Balance between Fe^IV-Ni^IV synergy and Lattice Oxygen Contribution for Accelerating Water Oxidation

Hydrogen obtained from electrochemical water splitting is the most promising clean energy carrier, which is hindered by the sluggish kinetics of the oxygen evolution reaction (OER). Thus, the development of an efficient OER electrocatalyst using nonprecious 3d transition elements is desirable. Multielement synergistic effect and lattice oxygen oxidation are two well-known mechanisms to enhance the OER activity of catalysts. The latter is generally related to the high valence state of 3d transition elements leading to structural destabilization under the OER condition. We have found that Al doping in nanosheet Ni-Fe hydroxide exhibits 2-fold advantage: (1) a strong enhanced OER activity from 277 mV to 238 mV at 10 mA cm^-2 as the Ni valence state increases from Ni^3.58+ to Ni^3.79+ observed from in situ X-ray absorption spectra. (2) Operational stability is strengthened, while weakness is expected since the increased Ni^IV content with 3d⁸L² (L denotes O 2p hole) would lead to structural instability.
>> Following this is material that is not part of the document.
rhombohedral AlB₆As₇ in #146 was studied in HSE06+BSE, where its refractive index n at 589 nm with electron-hole interaction equals 3.442. A-type Y2O3 in P-3m1 (-1.2% uniaxial strain along [1-100]) was studied in HSE06+BSE, where its refractive index n at 589 nm with electron-hole interaction equals 2.163. As measured, unstrained Y2O3 (bixbyite, Ia-3) has a refractive index of 1.8892 (at 1000 nm). Pb3ZnTaNbO9 in P3m1 was studied in G0W0+BSE, where its refractive index n at 589 nm with electron-hole interaction equals 2.578. Within HSE06+BSE, rhombohedral MgGa₂HfO₆ in #146 (ε_[0001] = +1.5%, uniaxial) is found to have a refractive index n at 589 nm with electron-hole interaction of 2.066. Within HSE06+BSE, tetragonal LaLuAl₂O₆ in #123 is found to have a refractive index n at 589 nm with electron-hole interaction of 2.165. Within G0W0+BSE, trigonal GaBN₂ in #156 is found to have a refractive index n at 589 nm with electron-hole interaction of 2.344. pyrite platinum pernitride (ε_[001] = +1%, uniaxial) was studied in HSE06+BSE, where its refractive index n at 589 nm with electron-hole interaction equals 4.733. orthorhombic RbH₂I in #59 was studied in HSE06+BSE, where its refractive index n at 589 nm with electron-hole interaction equals 1.857. Within HSE06+BSE, CaZnOS in P63mc is found to have a refractive index n at 589 nm with electron-hole interaction of 2.328. Within G0W0+BSE, tetragonal Sr₂ZrTiO₆ in #123 is found to have a refractive index n at 589 nm with electron-hole interaction of 2.256. rhombohedral BaMgSn₂O₆ in #146 was studied in HSE06+BSE, where its refractive index n at 589 nm with electron-hole interaction equals 2.040. trigonal Pb₃SrTa₂O₉ in #164 (with the lattice vectors of Ba₃SrTa₂O₉) was studied in HSE06+BSE, where its refractive index n at 589 nm with electron-hole interaction equals 2.421.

This contradiction is attributed to a reduced lattice oxygen contribution to the OER upon Al doping, as verified through in situ Raman spectroscopy, while the enhanced OER activity is interpreted as an enormous gain in exchange energy of Fe^IV-Ni^IV, facilitated by their intersite hopping. This study reveals a mechanism of Fe-Ni synergy effect to enhance OER activity and simultaneously to strengthen operational stability by suppressing the contribution of lattice oxygen.